History professor Michael Kazin’s audience for his course “United States History Since 1865” grew from 69 to thousands Feb. 24 when C-SPAN recorded his lecture for a national audience.

The lecture will air May 4 as part of the network’s “American History TV” series, which broadcasts 48 hours of history programming each weekend. In addition to lectures, the program includes interviews with historians and book discussions.

“The goal is to have someone who is interested in history learn something and find the class interesting,” C-SPAN producer Russell Logan said. “The idea is that we can get these snapshots from around the country of what it’s like to sit a day in a college classroom. We’re hoping that it comes across as having something of an authentic feel and that it’s different [from] a public event.”

According to Arts and Sciences Communications Officer Maggie Moore, it is not uncommon for C-SPAN to film history classes at Georgetown; the network asks several times a semester to cover lectures on the Hilltop.

Once a professor has given permission, the Office of Communications coordinates with C-SPAN to arrange the logistics for filming. Students are informed prior to the filming and are accommodated if they do not want to be on camera.

As part of the same series, C-SPAN broadcasted a lecture about emancipation and the enlistment of black soldiers from associate history professor Chandra Manning’s course “Civil War and Reconstruction History” last spring.

“There are big cameras looking at you, but after a while you stop noticing them because the students are still there, and I talk to them the way I normally would,” Manning said. “That is what [C-SPAN] is going for. They want to try to capture, so far as they can, how a classroom usually runs.

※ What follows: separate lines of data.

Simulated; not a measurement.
{"formula": "SrIrZnSn2", "space_group": "P4/nmm", "property": "plasma frequency and Fermi velocity", "method": {"name": "r²SCAN", "program": "The DFT code and BoltzTraP2 26.3.1", "known_error": "In our tests on 28 metals, its plasma frequencies missed the measured ones by 13% in the median and were mostly too high, most of all in the magnets Fe and FeSn, at 1.7 and 2.6 times the measured."}, "notes": ["BoltzTraP2 interpolated the bands from 594 irreducible k-points. The sums over the Fermi surface are at 300 K, without spin–orbit coupling. The plasma frequency is Drude's, unscreened. All electrons are taken to have one mean free path λ, which isn't calculated. Correlations that make electrons heavier are left out."], "structure": {"origin_choice": 2, "cell": {"a": 4.596, "c": 11.061}, "sites": [["Sr", "2c", 0.25, 0.25, 0.2524], ["Ir", "2c", 0.25, 0.25, 0.6219], ["Zn", "2a", 0.75, 0.25, 0], ["Sn", "2b", 0.75, 0.25, 0.5], ["Sn", "2c", 0.25, 0.25, 0.8579]], "relaxed_in": "r²SCAN", "starting_structure": "a calculated one from the Open Quantum Materials Database"}, "values": {"plasma_frequency_eV": 4.69, "rms_fermi_velocity_1e5_m_per_s": 6.86, "resistivity_times_mean_free_path_1e-16_ohm_m2": 15.8, "lowest_plasma_frequency_eV": 3.94, "highest_plasma_frequency_eV": 5.02, "resistivity_times_mean_free_path_along_best_axis_1e-16_ohm_m2": 13.9, "resistivity_times_mean_free_path_along_worst_axis_1e-16_ohm_m2": 21.9}, "ground_state": {"method": "r²SCAN", "program": "dft", "energy_above_hull_meV_per_atom": 33, "magnetic_order": "none"}, "notes_on_the_results": {"notes": ["The plasma frequency is 5.02 eV in the ab plane and 3.94 along c, with a root mean square of 4.69. On their own k-mesh, these sums have 0.42 states per eV and atom at the Fermi level.", "The resistivity times λ is 13.9 × 10⁻¹⁶ Ω m² in the ab plane and 21.9 along c, with a harmonic mean of 15.8."]}, "run_times": {"this_property": ["r²SCAN single point with band energies (10 atoms, 196 k-points, bands at 40 k-points): 18 s on 4 vCPUs (AMD EPYC).", "r²SCAN single point with band energies, 6 runs (10 atoms, 196 k-points): from 11 s (bands at 98 k-points) to 20 s (bands at 594 k-points) on 16 vCPUs (AMD EPYC), summing to 97 s.", "BoltzTraP2, band interpolation and Boltzmann transport, 4 runs (10 atoms, 7 bands): from 7 s (40 irreducible k-points) to 9 s (228 irreducible k-points) on 4 vCPUs (AMD EPYC), summing to 33 s.", "Together these used 29 vCPU-minutes."]}}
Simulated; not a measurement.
{"formula": "RbMgCl3", "space_group": "P6_3/mmc", "property": "effective masses", "method": {"name": "r²SCAN+rVV10 without spin–orbit coupling or phonons, as the bare bands' conductivity masses, averaged over each edge's carriers at 300 K", "program": "The DFT code and BoltzTraP2 26.3.1", "known_error": "In our tests against HSE06 with spin–orbit coupling, r²SCAN's mean masses were 8% off for the electrons of 12 semiconductors and 13% off for the holes of nine, which were mostly too light."}, "notes": ["A carrier's mass is the harmonic mean over directions.", "The distance to the next band is the least at one k-point, among the states within 0.1 eV of the edge.", "The remaining notes are on the crystal's structure and ground state.", "The gap of a halide in r²SCAN+rVV10 is typically 25 to 35% too narrow, by our tests."], "structure": {"cell": {"a": 7.036, "c": 11.773}, "sites": [["Rb", "2a", 0, 0, 0], ["Rb", "2c", "1/3", "2/3", 0.25], ["Mg", "4f", "1/3", "2/3", 0.6184], ["Cl", "6g", 0.5, 0, 0], ["Cl", "6h", 0.8274, 0.6548, 0.25]], "relaxed_in": "r²SCAN+rVV10", "starting_structure": "a calculated one from the Materials Project"}, "values": {"electron_mass_mₑ": 0.38, "electron_masses_by_direction_mₑ": {"in the ab plane": 0.38, "along c": 0.4}, "electron_density_of_states_mass_mₑ": 0.38, "effective_density_of_conduction_states_at_300_K_per_cm3": 5.8e+18, "conduction_bottom_at": "Γ", "distance_to_the_next_conduction_band_eV": 0.26, "hole_mass_mₑ": 1.9, "hole_masses_by_direction_mₑ": {"in the ab plane": 1.6, "along c": 2.9}, "hole_density_of_states_mass_mₑ": 1.7, "effective_density_of_valence_states_at_300_K_per_cm3": 5.7e+19, "valence_top_at": "Γ", "distance_to_the_next_valence_band_eV": 0.02}, "ground_state": {"method": "r²SCAN+rVV10", "program": "dft", "energy_above_hull_meV_per_atom": 0, "magnetic_order": "none"}, "run_times": {"this_property": ["r²SCAN+rVV10 single point with band energies, 5 runs (20 atoms, 32 k-points): from 9 s (bands at 21 k-points) to 32 s (bands at 320 k-points) on 16 vCPUs, summing to 92 s.", "BoltzTraP2, band interpolation and Boltzmann transport (20 atoms, 13 bands, 116 irreducible k-points): 5 s on 4 vCPUs (Intel Xeon).", "Together these used 25 vCPU-minutes."]}}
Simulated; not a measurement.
{"formula": "CaAgP", "space_group": "Pnma", "property": "orbital make-up of the electronic states", "method": {"name": "r²SCAN, with Löwdin's projections of the states", "program": "our DFT code", "known_error": "In our tests on 61 crystals, our DFT code and VASP agreed within 0.05 eV on a centre and 1 point on a share nine times in ten, but another choice of orbitals often changes a share by 10 to 60% of itself, and typically moves a centre by 0.1 eV, or by 0.3 for an early metal's d and 0.7 for a metal's p."}, "notes": ["Our DFT code projects the states on free atoms' orbitals, made orthogonal by Löwdin's method, and our own script averages over energy, so counts and shares are approximate.", "A shell's centre is the mean energy of the middle 80% of its filled states, over all its element's atoms, and its marks are the means around their 10% and 90% points. Its count includes its share of the bonds, so a formally empty shell has one too.", "Energies are from the valence-band top, and states are counted down to −12 eV, or −17 for P 3p. A shell may have gaps between its marks, so its centre is a mean and needn't be a level. Weight in a distant band can pull a mark far out, and the centre too.", "The shares of the highest filled and the lowest empty state are means over any states that are degenerate with them. Those within 0.3 eV can differ, since a flatter band nearby can outweigh that state.", "The empty d shell of Ca is projected on for the shares, and not for the counts.", "The d shell of Ca is wide enough to take in part of the neighbours' states, so its weight in the filled states can be too high."], "caution": "Some of these results are doubtful; see the notes after them.", "values": {"filled_shells": {"Ag 4d": {"electrons_per_atom": 9.9, "centre_eV": -5.27, "lower_mark_eV": -6.0, "upper_mark_eV": -3.8}, "P 3p": {"electrons_per_atom": 4.7, "centre_eV": -2.91, "lower_mark_eV": -5.8, "upper_mark_eV": -1.2}}, "shares_within_0.3_eV_of_the_valence_band_top_percent": {"P 3p": 72, "Ag 4d": 15, "Ca 3d": 9, "the rest": 3}, "shares_within_0.3_eV_of_the_conduction_band_bottom_percent": {"Ca 3d": 47, "P 3p": 7, "Ag 4d": 3, "the rest": 43}, "shares_of_the_highest_filled_state_percent": {"P 3p": 78, "Ag 4d": 16, "Ca 3d": 4, "the rest": 1}, "shares_of_the_lowest_empty_state_percent": {"Ca 3d": 9, "P 3p": 5, "Ag 4d": 1, "the rest": 85}}, "structure": {"cell": {"a": 7.143, "b": 4.18, "c": 8.02}, "sites": [["Ca", "4c", 0.0313, 0.25, 0.1828], ["Ag", "4c", 0.141, 0.25, 0.5596], ["P", "4c", 0.2527, 0.25, 0.8759]], "relaxed_in": "r²SCAN", "starting_structure": "a calculated one from the Open Quantum Materials Database"}, "ground_state": {"method": "r²SCAN", "program": "our DFT code", "energy_above_hull_meV_per_atom": 12, "magnetic_order": "none"}, "notes_on_the_results": {"notes": ["The rest of the states lies in shells that aren't named, such as most elements' outer s, or in no orbital, as between the atoms. At the conduction-band bottom it is so large that the named shells are a poor description. Most metals' empty p shells aren't projected on, so their neighbours' counts and shares take in part of that weight.", "The remaining notes are on the crystal's structure and ground state.", "The crystal lies 12 meV per atom above another structure of this formula, a measured one (COD 7209300) in space group P-62m.", "At its size, the gap in r²SCAN is typically 20 to 40% too narrow, by our tests, and can be under half the real one."]}, "run_times": {"this_property": ["Our DFT code, r²SCAN single point with density of states, 2 runs (12 atoms, 112 k-points, 728-point k-mesh for the density of states): 19 to 21 s each on 16 vCPUs (AMD EPYC).", "Of these, the runs added for the analysis of the shells (methods run: r²SCAN) used 5.1 vCPU-minutes.", "Of these, the runs added for the analysis of the band edges (methods run: r²SCAN) used 5.6 vCPU-minutes.", "A calculation may also rest on runs that weren't added for it."]}}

That’s the idea behind the program.”

According to Logan, C-SPAN chooses Georgetown professors because of their familiarity with the network.

“We know that they are interesting to listen to and are good speakers,” Logan said. “We are looking for people who are considered good classroom lecturers.”

Kazin, who said he has appeared on C-SPAN two dozen times throughout his career to deliver lectures and discuss his books, chose his lecture on cultural conflict in the United States in the 1920s for last month’s filming.

Besides having to hold class in a different location and remain still while lecturing, Kazin said that the film crew did not disturb the class.

“I think it’s a great service, especially for people who want to learn about American history, so I’m happy to help them,” he said.

Matt Dever (COL ’16), a student in Kazin’s course, said that class proceeded as usual.

“The most difficult part was simply remembering to go to the [Intercultural Center] auditorium instead of the usual classroom,” he said. “The camera crew simply made sure we were all front and center, and I was not bothered by their presence. … It felt like little more than a regular lecture, just in a different location.”

But Manning said that some aspects of classroom lectures can get lost on television.

“I don’t believe the interactive-style lecture … that I use translates all that well to a taped format,” she said.

Nonetheless, Dan Stewart (COL ’13), a former student in Manning’s course, agreed that filming these classroom lectures is worthwhile.

“I think that the topic of my class is of strong interest to many people not attending classes here at Georgetown,” Stewart said. “Making it accessible on a grand scale is something that we should be doing.”

Because C-SPAN aims to air a variety of lectures, it will not film anything else at Georgetown for the “American History TV” series this semester.